▶ REQUIRED WORK
According to the text below on internet pricing for leased commercial space, what older types of connections might an outdated building be limited to supporting?

▶ DOCUMENT SEGMENT
--

Why You Should Check Internet Pricing Before Signing the Lease
When leasing commercial space for your business, it’s crucial that you take the internet pricing into consideration. If this comes as a surprise to you, you’re not alone—plenty of small-business owners think of everything except the internet costs when they’re looking at commercial space. They look at the actual square footage, the parking, the proximity to their client base, or even wheelchair accessibility. These are all valid considerations for a commercial space. But if you overlook internet pricing for your commercial space, you may end up regretting it after you see the huge bill.
So if you’re in the market for a new commercial space, either because you’ve outgrown remote operations or because your former space is just too small, don’t go into the real estate search with the misunderstanding that internet costs are standard wherever you go. To fully understand what affects these internet prices and how you can avoid paying hefty bills after you sign the lease, keep all of this in mind:
Understanding Internet Costs
As we mentioned, most businessowners assume that the internet is going to be priced the same wherever you end up leasing space. But there are plenty of things that affect internet costs, including:
- Lack of competition, as only certain internet providers are allowed to service that specific space based on landlord agreements
- Outdated infrastructure, as you could be looking at an older building that supports only older DSL or cable connections, not fiber-optic cables or ethernet needed for modern connections
- Higher bandwidth and security requirements compared with standard residential plans
Because of all this, internet pricing varies. Your business could be looking at an internet price of $100 per month at one building and then $1,000 per month at a similar commercial space right down the street. Such a huge discrepancy could have a huge effect on your operating budget.
Using Internet Costs as a Negotiation Tool
Let’s say you discover the perfect commercial space for your business. It’s in a great location, and it has the parking space needed to accommodate your employees and your clients. Plus, the inside of the building has the right layout and even a little more square footage than you need. It seems like the ideal fit. The only problem is that the internet is priced way higher there than it is at some of the commercial spaces that aren’t as good a fit for your business.
Does this mean you’re stuck paying more for internet if you want to lease the space? Not necessarily. When you know the potential internet expenses ahead of leasing, this gives you some leverage during negotiations. You can say, “This is a great space and the rent is reasonable—but the internet pricing is a dealbreaker.” This candor is especially helpful if your future landlord sees you as a great fit and wants to work with you—they might be willing to negotiate a lower rent price to offset the high internet price or even subsidize the internet expenses. If internet is $200 more per month at this space but the landlord is willing to lower the rent by $200 per month, it balances out. Even cutting $100 off the monthly rent would meet you halfway.
Taking this proactive approach ensures you’re not blindsided by unexpected bills after you sign the lease.

--

▶ RAW DATA
"Cu", "Cu", "Cu", "Pd", "Pd", "Pd", "Cu", "Ge", "Si", "Si", "Si", "Pd", "Cu", "Pd", "Ge", "Ge", "Ge", "Pd", "Pd", "Pd", "Ge", "Pd", "Si", "Pd", "Ge", "Ge", "Si", "Pd", "Si", "Si", "Ge", "Ge", "Ge", "Ge", "Si", "Si", "Si", "Si", "Ge", "Ge", "Ge", "Ge", "Si", "Si", "Si", "Si", "Ge", "Ge", "Ge", "Ge", "Si", "Si", "Si", "Si", "Ge", "Ge", "Ge", "Ge", "Si", "Si", "Si", "Si", "Ge", "Ge", "Ge", "Ge", "Si", "Si", "Si", "Si", "Ge", "Ge", "Ge", "Ge", "Si", "Si", "Si", "Si", "Ge", "Ge", "Ge", "Ge", "Si", "Si", "Si", "Si", "Ge", "Ge", "Ge", "Ge", "Si", "Si", "Ge", "Ge", "Ge", "Si", "Ge", "Si", "Ge", "Ge", "Si", "Si", "Ge", "Si", "Si", "Ge", "Ge", "Ge", "Pd", "Ge", "Pd", "Pd", "Pd", "Pd", "Pd", "Pd", "Pd", "Ge", "Si", "Pd", "Si", "Pd", "Pd", "Si", "Cu", "Si", "Si", "Si", "Cu", "Cu", "Cu", "Cu", "Cu", "Cu", "Cu", "Cu", "Si", "Si", "Pd", "Pd", "Pd", "Pd", "Pd", "Pd", "Pd", "Pd", "Pd", "Pd", "Cu", "Cu", "Cu", "Cu", "Cu", "Cu", "Cu", "Cu", "Cu", "Cu", "Pd", "Pd", "Pd", "Pd", "Pd", "Pd", "Pd", "Pd", "Pd", "Pd", "Cu", "Cu", "Cu", "Cu", "Cu", "Cu", "Cu", "Cu", "Cu", "Cu"], "cartesian_positions_angstrom": [[-1.743, 2.69, -16.14], [-4.664, 5.644, -15.981], [-8.104, 2.755, -16.016], [-11.005, 2.66, -15.747], [-4.648, 2.813, -15.738], [-13.959, 2.668, -15.484], [-1.875, 5.338, -15.619], [-8.146, 5.558, -15.898], [-11.083, 5.498, -15.591], [-13.984, 5.468, -15.288], [-6.47, 1.469, -14.78], [-9.496, 4.07, -14.605], [-0.345, 1.554, -14.345], [-12.43, 1.343, -14.107], [-6.178, 4.653, -14.393], [-15.694, 4.036, -14.269], [-3.677, 4.468, -14.189], [-2.844, 1.827, -14.066], [-12.328, 3.817, -13.866], [-7.938, 2.787, -13.3], [-10.468, 2.355, -13.086], [-8.167, 5.502, -13.24], [-10.677, 5.426, -12.891], [-14.217, 2.587, -12.698], [-1.582, 5.258, -12.8], [-5.22, 2.781, -12.959], [-13.256, 5.494, -12.19], [-1.149, 2.649, -12.194], [-6.124, 6.138, -12.022], [-3.237, 3.678, -11.87], [-11.87, 3.611, -11.494], [-15.299, 4.309, -11.35], [-3.466, 1.3, -11.463], [-9.389, 3.829, -11.343], [-15.331, 1.128, -10.821], [-8.983, 1.105, -11.304], [-7.014, 3.16, -10.943], [-12.839, 1.707, -10.286], [-11.06, 5.482, -10.097], [-4.953, 4.537, -10.505], [-1.688, 4.545, -10.07], [-1.799, 1.581, -9.731], [-13.835, 4.822, -9.392], [-9.643, 3.781, -8.979], [-7.003, 1.003, -9.484], [-4.423, 0.983, -9.097], [-9.479, 1.426, -8.6], [-6.074, 2.65, -7.909], [-15.455, 1.273, -8.006], [-13.53, 2.695, -8.133], [-2.035, 2.921, -7.797], [-11.705, 4.238, -7.848], [-15.698, 4.183, -7.846], [-7.65, 4.593, -7.973], [-4.128, 4.159, -7.95], [-11.732, 0.013, -5.872], [-7.86, -0.004, -5.808], [-4.011, -0.009, -5.914], [-0.003, 0.042, -5.852], [-13.68, 1.425, -5.922], [-9.781, 1.385, -5.954], [-5.948, 1.413, -5.84], [-2.03, 1.389, -5.874], [-9.802, 2.772, -3.921], [-5.881, 2.772, -3.921], [-1.96, 2.772, -3.921], [-13.722, 2.772, -3.921], [-11.762, 4.158, -3.921], [-7.841, 4.158, -3.921], [-3.921, 4.158, -3.921], [0.0, 4.158, -3.921], [-7.841, 0.0, -1.96], [-3.921, 0.0, -1.96], [0.0, 0.0, -1.96], [-11.762, 0.0, -1.96], [-9.802, 1.386, -1.96], [-5.881, 1.386, -1.96], [-1.96, 1.386, -1.96], [-13.722, 1.386, -1.96], [-5.881, 2.772, 0.0], [-1.96, 2.772, 0.0], [-13.722, 2.772, 0.0], [-9.802, 2.772, 0.0], [-7.841, 4.158, 0.0], [-3.921, 4.158, 0.0], [0.0, 4.158, 0.0], [-11.762, 4.158, 0.0], [-3.921, 0.0, 1.96], [0.0, 0.0, 1.96], [-11.762, 0.0, 1.96], [-7.841, 0.0, 1.96], [-5.881, 1.386, 1.96], [-1.96, 1.386, 1.96], [-13.722, 1.386, 1.96], [-9.802, 1.386, 1.96], [-1.96, 2.772, 3.921], [-13.722, 2.772, 3.921], [-9.802, 2.772, 3.921], [-5.881, 2.772, 3.921], [-3.921, 4.158, 3.921], [0.0, 4.158, 3.921], [-11.762, 4.158, 3.921], [-7.841, 4.158, 3.921], [0.001, 0.018, 5.862], [-11.762, -0.036, 5.929], [-7.835, 0.012, 5.884], [-3.921, 0.007, 5.883], [-1.97, 1.392, 5.886], [-13.708, 1.376, 5.881], [-9.807, 1.361, 5.844], [-5.869, 1.401, 5.894], [-9.776, 2.733, 7.787], [-5.872, 2.828, 7.834], [-7.849, 4.171, 7.848], [-15.687, 4.15, 7.792], [-11.753, 4.102, 7.924], [-13.734, 2.739, 7.856], [-3.91, 4.22, 7.879], [-1.978, 2.792, 7.841], [-9.787, 1.241, 9.67], [-5.964, 1.524, 9.837], [-15.733, 5.529, 9.785], [-7.742, 5.455, 9.908], [-13.704, 1.276, 9.787], [-3.964, 0.165, 9.827], [-11.746, 5.408, 9.983], [-1.929, 1.524, 9.907], [-9.45, 2.948, 11.442], [-15.855, 3.442, 11.099], [-6.96, 3.458, 11.218], [-4.657, 4.303, 11.673], [-13.681, 2.633, 11.864], [-5.029, 1.914, 12.386], [-2.452, 3.019, 11.996], [-8.713, 5.317, 12.223], [-11.496, 4.408, 12.211], [-14.526, 5.385, 12.274], [-2.695, 0.255, 12.33], [-11.614, 1.382, 12.515], [-7.315, 1.641, 12.877], [-9.48, 1.892, 13.812], [-0.899, 4.47, 13.375], [-0.472, 1.724, 13.437], [-6.213, 5.116, 13.59], [-3.338, 1.78, 14.074], [-3.852, 4.156, 14.1], [-13.326, 4.203, 13.962], [-13.708, 1.591, 14.043], [-9.84, 4.302, 14.127], [-5.748, 2.548, 14.824], [-11.607, 2.868, 14.943], [-11.606, 0.228, 14.81], [-1.837, 3.137, 15.183], [-8.242, 0.062, 15.19], [-1.944, 0.148, 15.114], [-15.1, -0.001, 15.077], [-15.039, 3.097, 15.264], [-5.212, 0.105, 15.651], [-8.35, 2.828, 15.738], [-3.599, 1.61, 16.508], [-13.142, 4.33, 16.422], 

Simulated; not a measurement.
{"material": "Li on β-Ga₂O₃(100)", "family": "contacts to zinc oxide and gallium oxide", "design": {"semiconductor": "beta-Ga2O3", "face": "(100)", "contact": "Li"}, "name": "Li on β-Ga₂O₃(100)", "semiconductor": "beta-Ga2O3", "semiconductor_face": "(100)", "contact": "Li", "contact_structure": "bcc", "contact_space_group": "Im-3m", "spin": "none, so any magnetic order is left out", "terminating_element": null, "segregated_element": null, "method": "Periodic cells of alternating semiconductor and contact, each with two interfaces and its own orientation of the contact, which takes the strain. The learned potential PET-MAD chose each cell's endings and arrangement. The DFT code then relaxed all but the semiconductor's middle in r²SCAN (PAW, 480 eV). A barrier joins r²SCAN's Fermi level to the bulk's HSE06 band edges through the electrostatic potential in that middle. It and the interface energy are means of the cell's two interfaces. The interface energy is against the bulk semiconductor and the strained contact, whose strain energy is the learned potential's, at the chemical potentials given, which are in the middle of any range that is left free, and against the pure element for any added atoms. That with no reservoir has each cell at the potentials that favour it least, of those that the two crystals allow. A relaxation has settled once its forces are under 0.12 eV/Å and the next step promises under 0.03 eV, or once they are under 0.35 eV/Å and two steps have gained under 0.03 eV.", "check_against_measurements": {"summary": "This method failed its comparison with measurements on such contacts. Against published electron barriers of 28 contacts on ZnO and β-Ga₂O₃, it was 0.57 eV off (root mean square), and 0.28 eV too low on average. The difference between two contacts was 0.75 eV off, which is worse than the 0.25 eV of predicting none, as it makes barriers vary with the metal far more than measured ones do. Compounds and interface energies are unchecked. That comparison came before the search was made to favour stoichiometric faces, and a rerun of most of its cases was still worse than predicting none. The calculated gaps of ZnO and β-Ga₂O₃ are only 2.50 and 4.19 eV, against a measured 3.35 (as quoted in Allen's thesis, University of Canterbury, 2008) and 4.88 (as quoted by Mock et al., Physical Review B 96, 245205, 2017), so hole barriers are probably too low. So these values are this method's, and aren't known to be a real contact's.", "properties": {}}, "notes": ["every interface is clean and at 0 K; the search lets the outer 3 to 4 Å of each crystal mix, which for a reactive metal can take up most or all of the contact, as that may be only 11 Å thick", "the search is short and can miss the lowest arrangement, and the barriers have no image lowering or band bending", "the k-mesh is shifted to leave out the zone's centre, so states at a band's very edge aren't sampled; a negative barrier means that the Fermi level lies in the band, and its size is rough", "in choosing the cells, any more or less O than a stoichiometric face has was priced at whichever end of the semiconductor's range of chemical potentials favours it least"], "caution": "Some of these results are doubtful; see the notes after them.", "electron_barrier_eV": -0.07, "hole_barrier_eV": 4.25, "hse06_band_gap_eV": 4.19, "interface_energy_J_per_m2": -5.34, "interface_energy_with_no_reservoir_J_per_m2": -3.27, "values_are": "means over the cells", "cells_without_a_result": 0, "barrier_standard_error_eV": 0.19, "barrier_standard_error_is": "from the 0.27 eV by which such a contact's cells usually scatter", "chemical_potentials_against_the_elements_eV": {"Ga": -2.61, "O": -1.74, "Li": 0.0}, "cells": [{"contact_face": "(110)", "contact_strains_percent": [6.9, -3.4], "area_angstrom2": 70.6, "formula": "Ga67Li49O112", "electron_barrier_eV": -0.06, "hole_barrier_eV": 4.25, "interface_energy_J_per_m2": -5.61, "rough_electron_barriers_at_the_semiconductors_upper_and_lower_faces_from_the_field_in_its_middle_eV": [-0.14, 0.02], "k_mesh": [4, 2, 1], "largest_force_eV_per_angstrom": 0.077, "relaxation_settled": true, "thickest_mixed_layer_angstrom": 4.1, "contact_atoms": 49, "contact_atoms_over_3.6_angstrom_from_the_semiconductors": 11, "structure_from_the_learned_potential": {"lattice_angstrom": [[-6.077, 0.0, 0.0], [-3.038, -11.616, 0.0], [3.607, 0.87, 37.598]], "species": ["Ga", "Li", "Li", "Li", "Li", "Li", "Li", "Ga", "O", "O", "Li", "O", "O", "Li", "Li", "Li", "O", "O", "O", "Li", "O", "Li", "Li", "Li", "Li", "Li", "Li", "O", "O", "O", "O", "Ga", "Ga", "O", "O", "O", "Ga", "O", "Ga", "Ga", "Ga", "Ga", "Ga", "O", "O", "O", "O", "O", "O", "O", "O", "Ga", "Ga", "Ga", "Ga", "Ga", "Ga", "Ga", "Ga", "O", "O", "O", "O", "O", "O", "O", "O", "O", "O", "O", "O", "O", "O", "O", "O", "Ga", "Ga", "Ga", "Ga", "Ga", "Ga", "Ga", "Ga", "O", "O", "O", "O", "O", "O", "O", "O", "Ga", "Ga", "Ga", "Ga", "Ga", "Ga", "Ga", "Ga", "O", "O", "O", "O", "O", "O", "O", "O", "O", "O", "O", "O", "O", "O", "O", "O", "Ga", "Ga", "Ga", "Ga", "Ga", "Ga", "Ga", "Ga", "O", "O", "O", "O", "O", "O", "O", "O", "Ga", "Ga", "Ga", "Ga", "Ga", "Ga", "Ga", "Ga", "O", "O", "O", "O", "O", "O", "O", "O", "O", "O", "O", "O", "O", "O", "O", "Ga", "Ga", "Ga", "Ga", "O", "Ga", "Ga", "Ga", "Ga", "O", "O", "O", "O", "O", "O", "O", "O", "Ga", "Ga", "Ga", "Ga", "Ga", "Ga", "O", "O", "Ga", "O", "Ga", "O", "O", "O", "O", "O", "Li", "Li", "Li", "Li", "O", "Li", "O", "Ga", "O", "Li", "Li", "Li", "Li", "O", "Li", "O", "O", "O", "O", "Li", "Li", "Li", "Li", "Li", "Li", "Li", "Li", "Li", "Li", "Li", "Li", "Li", "Li", "Li", "Li", "Li", "Li", "Li", "Li", "Li", "Li"], "cartesian_positions_angstrom": [[-4.422, -8.944, -16.594], [-8.424, -10.507, -15.418], [-6.138, -4.953, -14.878], [-3.074, -5.862, -14.79], [-0.087, -1.003, -14.31], [-3.086, -0.136, -14.725], [-5.942, -7.044, -14.346], [-4.542, -9.448, -14.154], [-7.762, -11.414, -13.917], [-7.532, -5.675, -13.817], [-1.518, -3.694, -13.357], [-4.655, -5.641, -13.769], [-4.633, -11.341, -13.646], [-4.623, -3.68, -13.356], [-7.532, -9.65, -13.213], [-4.471, -1.454, -12.855], [-6.118, -2.588, -13.033], [-5.967, -8.59, -13.078], [-3.066, -2.804, -12.879], [-7.77, -7.347, -12.922], [-3.097, -8.75, -12.947], [-1.683, -1.506, -12.785], [-4.397, -7.302, -12.783], [-3.074, -4.989, -12.532], [-6.117, -5.302, -12.459], [-3.132, -10.872, -12.53], [-5.839, -10.773, -12.307], [-7.52, -10.087, -11.153], [-4.602, -4.287, -11.145], [-1.497, -4.306, -11.172], [-4.577, -1.506, -10.969], [-6.095, -2.816, -10.991], [-3.071, -2.834, -10.936], [-4.559, -10.074, -11.005], [-7.591, -7.37, -11.025], [-1.538, -1.514, -10.929], [-6.054, -8.621, -10.861], [-4.551, -7.342, -10.947], [-3.054, -8.703, -10.89], [-7.58, -11.566, -9.968], [-4.564, -5.736, -9.958], [-1.521, -5.773, -10.001], [-4.548, -11.592, -9.885], [-6.087, -2.94, -9.024], [-3.053, -2.952, -9.014], [-6.094, -5.771, -8.984], [-3.029, -5.75, -8.994], [-3.004, -11.518, -8.954], [-6.088, -11.537, -8.944], [-6.08, -8.727, -8.951], [-3.023, -8.735, -8.97], [-1.524, -2.91, -7.938], [-4.576, -2.903, -7.93], [-4.548, -8.707, -7.884], [-7.594, -8.706, -7.868], [-6.08, -5.877, -7.026], [-3.039, -5.873, -7.028], [-6.07, -0.084, -7.013], [-3.044, -0.092, -7.011], [-1.516, -1.292, -7.072], [-4.561, -1.307, -7.03], [-4.554, -7.088, -7.037], [-7.599, -7.09, -7.02], [-4.56, -4.469, -6.924], [-1.526, -4.466, -6.918], [-4.555, -10.284, -6.903], [-7.591, -10.281, -6.887], [-3.041, -11.474, -5.07], [-6.07, -11.474, -5.072], [-6.074, -5.658, -5.072], [-3.041, -5.655, -5.07], [-3.038, -8.846, -4.931], [-6.076, -8.846, -4.931], [-6.076, -3.038, -4.931], [-3.038, -3.038, -4.931], [-7.596, -10.055, -4.864], [-4.557, -10.055, -4.864], [-4.557, -4.247, -4.864], [-1.519, -4.247, -4.864], [-6.076, -1.428, -4.054], [-3.038, -1.428, -4.054], [-6.076, -7.236, -4.054], [-3.038, -7.236, -4.054], [-4.557, -1.385, -3.02], [-1.519, -1.385, -3.02], [-4.557, -7.193, -3.02], [-7.596, -7.193, -3.02], [-7.596, -10.19, -2.931], [-4.557, -10.19, -2.931], [-4.557, -4.382, -2.931], [-1.519, -4.382, -2.931], [-6.076, -10.147, -1.897], [-3.038, -10.147, -1.897], [-3.038, -4.339, -1.897], [-6.076, -4.339, -1.897], [-4.557, -1.52, -1.087], [-1.519, -1.52, -1.087], [-4.557, -7.328, -1.087], [-7.596, -7.328, -1.087], [-3.038, -2.729, -1.02], [-6.076, -2.729, -1.02], [-3.038, -8.537, -1.02], [-6.076, -8.537, -1.02], [-3.038, -0.118, -0.913], [-6.076, -0.118, -0.913], [-3.038, -5.926, -0.913], [-6.076, -5.926, -0.913], [-4.557, -1.303, 0.913], [-1.519, -1.303, 0.913], [-4.557, -7.111, 0.913], [-7.596, -7.111, 0.913], [-7.596, -10.308, 1.02], [-4.557, -10.308, 1.02], [-4.557, -4.5, 1.02], [-1.519, -4.5, 1.02], [-6.076, -11.517, 1.087], [-3.038, -11.517, 1.087], [-3.038, -5.709, 1.087], [-6.076, -5.709, 1.087], [-4.557, -2.89, 1.897], [-1.519, -2.89, 1.897], [-4.557, -8.698, 1.897], [-7.596, -8.698, 1.897], [-3.038, -2.847, 2.931], [-6.076, -2.847, 2.931], [-3.038, -8.655, 2.931], [-6.076, -8.655,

--

▶ RESPONSE
DSL or cable connections